Generals underline Rumsfeld's folly

The flap over Rumsfeld shows what can happen when ideologues manage a war.

Success, it is said, has a thousand fathers while failure is oft an orphan. It is perhaps overly simple to attribute to Defense Secretary Donald Rumsfeld alone paternity for policies that have left Iraq in the throes of communal violence and without a functioning government. But the current flap over Mr. Rumsfeld generated by several retired generals underlines what can happen when ideologues manage a war.

Former Deputy Defense Secretary Paul Wolfowitz, now safely ensconced in the World Bank, may reflect on how he marginalized former Army Chief of Staff Gen. Eric Shinseki as "wildly off the mark" after General Shinseki told Congress, based on his experience in Bosnia, that Iraq might require several hundred thousand troops. Later - like three years later - former Chairman of the Joint Chiefs Richard Myers says that Shinseki was "inappropriately criticized."

Then there was Vice President Dick Cheney, who predicted that the war would last "weeks rather than months." Mr. Cheney was also the one who predicted that the invading forces would be "greeted as liberators."

I recall these quotes because it is so unusual to have civilian control of the military end up with civilians out of control.

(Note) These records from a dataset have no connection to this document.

Sr 0 0 10.995
O 7.252 1.638 10.995
O 3.519 2.819 10.995
O 6.408 5.461 10.995
Sr 2.37 5.062 11.145
Sr -2.528 5.335 11.145
Sr 0.158 9.44 11.145
Sr 5.726 3.306 12.125
Ga -0.174 3.564 12.454
Ga 2.726 7.986 12.454
Ga -2.553 8.286 12.454
O 0.019 1.776 12.738
O -4.198 9.014 12.738
O 4.179 9.047 12.738
O -1.887 3.885 13.105
O 3.305 6.341 13.105
O -1.418 9.61 13.105
Sr 8.602 1.435 13.17
Sr 2.668 1.751 13.17
Sr 5.909 6.732 13.17
O 1.185 4.153 13.567
O -2.722 6.815 13.567
O 1.537 8.868 13.567
O 6.266 1.561 13.973
O 3.945 3.711 13.973
O 6.968 4.647 13.973
Ga 2.704 4.99 14.277
Ga -2.757 5.081 14.277
Ga 0.053 9.766 14.277
Sr 0 0 14.504
O 2.096 0.854 15.482
O 9.665 1.389 15.482
O 5.417 7.676 15.482
Sr -0.186 3.302 15.616
Sr 5.726 3.306 15.64
Sr 2.96 8.106 15.616
Sr -2.774 8.429 15.616
O -1.781 5.162 15.809
O 2.146 5.795 15.809
O -0.366 8.879 15.809
O 0.382 1.779 26.748
O -4.376 8.698 26.748
O 3.994 9.359 26.748
O 1.741 4.201 26.964
O -2.959 6.31 26.964
O 1.218 9.326 26.964
Sr 8.469 1.641 27.417
Sr 2.913 1.763 27.417
Sr 5.797 6.514 27.417
O -1.289 3.822 27.727
O 3.061 6.891 27.727
O -1.772 9.124 27.727
O 5.566 1.529 27.979
O 7.346 4.056 27.979
O 4.267 4.334 27.979
Ga -2.59 5.049 28.279
Ga 2.648 5.151 28.279
Ga -0.059 9.636 28.279
Sr 0 0 28.37
O 9.475 0.861 29.574
O 1.734 1.282 29.574
O 5.97 7.775 29.574
Sr 0.087 3.172 29.668
Sr 5.726 3.306 29.689
Sr -3.023 8.257 29.668
Sr 2.936 8.407 29.668
O 1.667 5.124 29.828
O -2.123 5.913 29.828
O 0.455 8.8 29.828
Sr 0 6.612 30.867
Ga 2.566 1.435 31.202
Ga 8.927 1.504 31.202
Ga 5.686 6.979 31.202
O 7.217 2.103 31.365
O 3.938 2.616 31.365
O 6.023 5.199 31.365
O -1.428 2.971 31.617
O 3.867 7.196 31.617
O -2.439 9.669 31.617
Sr 5.892 0.038 32.089
Sr 2.813 4.797 32.089
Sr 8.474 5.084 32.089
O 9.029 0.176 32.537
O 1.364 2.011 32.537
O 6.785 7.732 32.537
O 0.357 4.839 32.809
O -1.714 7.19 32.809
O 1.357 7.807 32.809
Sr 5.726 3.306 32.919
Ga -0.135 3.076 33.014
Ga 3.13 8.264 33.014
Ga -2.995 8.497 33.014
Sr 0 0 33.823
O 5.721 1.253 34.141
O 3.951 4.338 34.141
O 7.507 4.328 34.141
Sr 0 6.612 34.273
Sr 3.397 1.782 34.435
Sr 8.211 2.051 34.435
Sr 5.571 6.086 34.435
O -0.819 2.243 34.462
O 4.193 8.088 34.462
O -3.374 9.506 34.462

A (11-26) slab (36 Ga, 108 O and 54 Sr atoms), relaxed in r2SCAN with the first 73 atoms held:
198
Lattice="16.2123 0 0 -8.0903 18.1117 0 0 0 26.338" pbc="T T F"
Sr 4.029 5.421 11.328
Sr 12.135 5.421 11.328
Sr -0.144 5.529 11.274
Sr -4.069 14.315 11.274
Sr 8.203 5.313 11.382
Sr 4.037 14.638 11.382
O 5.55 0.548 11.61
O -0.428 7.957 11.697
O 4.464 8 11.743
O -0.042 17.486 11.829
O -3.642 8.541 11.923
O 7.678 8.603 11.913
O -2.607 12.413 11.908
O 14.059 0.728 11.971
Ga -1.845 17.013 11.972
O 5.98 11.981 12.124
Ga 6.379 17.066 12.078
Sr 2.036 8.151 12.19
Sr 10.143 8.151 12.19
O 2.451 12.884 12.156
Ga -6.293 16.891 12.338
Ga 1.695 16.997 12.284
O 9.88 12.255 12.409
Ga 6.098 7.942 12.552
Ga -2.008 8.101 12.605
O 13.656 3.715 12.667
O 8.117 17.183 12.736
O 5.952 3.354 12.848
O 10.184 5.712 12.821
O 6.284 6.101 12.757
O -5.655 15.252 12.947
Sr 7.962 10.798 13.034
O 5.499 15.777 13.031
Sr -0.032 1.796 13.142
Sr 4.021 1.796 13.142
Sr 8.074 1.796 13.142
Sr 12.127 1.796 13.142
Sr -4.077 10.852 13.142
Sr 4.029 10.852 13.142
Sr 0.096 10.906 13.25
O 2.56 5.927 13.253
O -2.499 6.452 13.337
O 10.196 0.239 13.436
O -0.058 4.521 13.548
O 1.774 15.603 13.527
O -2.126 15.993 13.463
O -5.598 17.989 13.617
Ga 10.067 13.603 13.679
Ga 1.961 13.762 13.732
Ga -1.861 4.813 13.946
O -1.822 9.449 13.875
Ga 6.364 4.707 14
O 5.607 8.82 14.128
Sr -2.084 13.553 14.094
Sr 6.022 13.553 14.094
Ga 1.679 4.638 14.206
O 2.078 9.723 14.16
O 2.09 2.864 14.313
Ga 9.904 4.691 14.312
O 10.666 9.291 14.376
O 0.38 13.101 14.371
O -4.512 13.163 14.361
O 8.101 4.218 14.455
O 3.594 13.704 14.541
O 8.486 13.748 14.587
O 10.599 3.044 14.674
Sr 4.021 7.066 14.902
Sr -0.144 16.391 14.902
Sr 12.127 7.389 15.01
Sr 8.203 16.176 15.01
Sr -4.077 16.283 14.956
Sr 4.029 16.283 14.956
O 5.55 11.411 15.238
O 0.054 5.962 7.639
Sr 4.046 3.045 8.027
Sr -3.55 12.726 8.068
Sr 4.376 12.916 8.073
O -3.791 15.13 8.225
O 7.693 15.773 8.201
O 4.287 15.374 8.268
O -1.998 8.027 8.394
O 5.793 7.956 8.408
O -0.514 16.15 8.39
Ga -1.528 6.346 8.456
O 5.579 1.443 8.6
O 9.817 4.145 8.598
Ga 1.513 6.112 8.636
O 14.091 1.083 8.708
Ga 6.379 6.352 8.746
O 2.197 1.609 8.755
Sr -6.324 15.138 8.774
Sr 1.672 15.279 8.846
Ga 9.823 5.846 8.881
Ga -2.063 15.385 8.913
Ga 6.066 15.431 8.919
Sr 16.016 0.04 9.139
O 9.963 1.049 9.082
O 8.159 6.623 9.129
O 5.474 10.942 9.202
O 2.355 12.953 9.243
Sr 7.752 0.26 9.279
O 2.385 4.698 9.257
O 5.614 4.885 9.329
O -2.38 10.844 9.281
O -1.72 13.578 9.276
Sr 4.087 18.035 9.316
Sr 3.999 9.088 9.547
Sr 7.712 9.271 9.5
O 1.821 7.605 9.571
Sr -3.923 8.975 9.569
Sr -0.291 9.292 9.569
O -5.404 12.989 9.593
Sr -4.105 18.104 9.725
O -2.031 5.286 9.781
O 10.849 6.941 9.804
O 5.813 13.741 9.76
Ga 10.031 2.688 9.871
Ga 1.913 2.863 10.064
O 8.089 11.582 10.137
Sr 14.023 2.742 10.303
Ga 6.354 12.104 10.34
O 5.944 16.575 10.347
Ga -1.641 12.126 10.384
Sr 6.058 2.718 10.548
O 10.279 9.998 10.548
O -6.03 16.751 10.516
Ga 9.857 11.779 10.573
O -2.613 16.107 10.55
Ga 1.841 11.949 10.663
O 11.563 3.019 10.809
O 0.028 11.477 10.844
O 2.538 16.39 10.784
O 3.564 2.929 10.897
O 8.466 2.944 10.921
O 0.319 3.004 10.864
O 2.472 10.266 11.045
O 7.656 0.63 15.356
O 12.521 0.594 15.402
O -0.417 0.954 15.433
O 5.385 5.23 15.438
O 4.566 0.698 15.508
Ga 6.257 9.712 15.64
O 8.087 10.148 15.581
Sr 10.06 0.916 15.739
O -2.064 11.629 15.743
O -2.093 4.848 15.779
O 10.526 5.617 15.754
Ga -1.735 9.798 15.754
Ga 1.827 9.628 15.919
Sr 2.111 0.785 15.97
O 1.627 5.118 15.996
Ga 9.922 9.677 15.956
Ga 14.175 0.683 16.193
Ga 6.131 0.987 16.424
O 0.011 9.863 16.444
O -2.732 14.781 16.448
O -6.145 16.446 16.493
O 6.073 16.816 16.542
O 2.413 8.036 16.633
O -2.616 8.468 16.559
Sr 12.116 3.723 16.667
Sr 8.375 12.473 16.725
Sr -0.069 3.239 16.778
Sr 3.774 3.518 16.831
Sr 0.304 12.446 16.753
Sr 4.02 12.556 16.79
Sr -4.16 12.655 16.782
O 6.175 13.915 16.899
Sr 8.418 3.569 17.018
O 10.135 8.189 17.037
O 6.131 8.532 17.048
O 10.293 11.108 16.956
O 2.308 10.91 17.14
O 2.532 16.87 17.076
O 6.244 2.658 17.179
O -0.078 15.193 17.17
Ga 1.98 6.283 17.359
Ga 10.291 6.356 17.449
Ga -1.766 15.921 17.398
O 1.882 2.414 17.537
O 13.848 1.854 17.578
Sr 5.912 6.103 17.56
Sr -1.951 6.501 17.607
Ga 1.703 15.402 17.582
Ga 6.61 15.481 17.604
O 10.427 2.234 17.7
O -1.864 17.619 17.696
O 3.648 5.795 17.91
O -6.046 13.752 17.908
O 2.238 13.776 17.884
Ga -6.59 15.402 17.857
O 11.929 5.861 18.048
O 8.5 6.076 18.008
Sr 8.193 8.487 18.185
Sr 11.94 0.657 18.315
O 0.472 6.76 18.322
Sr 1.115 8.957 18.503
O 8.012 15.72 18.663

A (12-32) slab (36 Ga, 108 O and 54 Sr atoms), relaxed in r2SCAN with the first 69 atoms held:
198
Lattice="16.2123 0 0 8.0585 18.14 0 0 0 25.9594" pbc="T T F"
O 18.721 6.975 11.015
O 8.048 11.386 10.964
O 14.074 5.148 11.322
Sr 12.112 18.086 11.414
Sr 7.962 8.962 11.522
O 18.705 13.173 11.469
Sr 4.029 9.07 11.576
Sr 12.135 9.07 11.576
Sr 16.309 9.178 11.63
Sr 12.159 0.054 11.738
O 5.566 4.967 11.683
O 10.196 12.992 11.83
O 5.55 11.165 12.137
O 16.223 6.755 12.188
O 14.059 11.526 12.318
O 7.663 14.88 12.301
O 12.555 14.926 12.345
Ga 14.188 15.735 12.288
O 2.467 1.618 12.354
Ga 22.294 15.788 12.447
O 8.064 5.847 12.49
Sr 10.127 15.373 12.497
Sr 18.233 15.373 12.497
Ga 9.801 6.504 12.608
O 9.896 2.198 12.705
Ga 14.486 6.298 12.677
Ga 18.026 6.611 12.661
O 5.98 8.05 12.704
Ga 6.261 6.245 12.783
O 13.621 1.702 12.879
O 15.769 15.095 12.948
O 20.661 15.106 12.886
O 9.88 8.336 12.978
O 5.996 2.134 13.095
O 13.605 7.834 13.136
O 13.697 17.31 13.168
Sr 16.325 3.68 13.28
Sr 4.045 3.626 13.387
Sr 12.151 3.626 13.387
Sr 8.074 12.696 13.387
Sr 12.127 12.696 13.387
Sr 16.181 12.696 13.387
Sr 20.234 12.696 13.387
Sr 7.978 3.572 13.495
O 18.664 8.082 13.607
O 18.756 17.558 13.639
O 18.306 5.118 13.68
O 16.592 10.296 13.826
O 22.481 17.056 13.797
O 10.682 5.55 13.896
O 11.7 10.286 13.889
Ga 1.83 1.007 13.992
Ga 6.277 0.641 14.113
Ga 9.817 0.953 14.098
O 14.406 5.054 14.07
O 10.168 17.341 14.07
Ga 14.501 0.747 14.167
O 16.239 1.405 14.284
Ga 10.067 9.604 14.328
Sr 6.022 10.019 14.278
Sr 14.128 10.019 14.278
O 5.623 5.634 14.421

Five years ago, when Rumsfeld took over at the Pentagon, he quickly moved to assert greater civilian control over the top military officers. But The Wall Street Journal says that now his grip is slipping as some uniformed officers increasingly chart their own course. One retired colonel described Rumsfeld as "increasingly a spent force."

That being so, the question may not be whether the president will call for his resignation, but how long Rumsfeld will want to serve as his influence wanes.

Daniel Schorr is a senior news analyst at National Public Radio.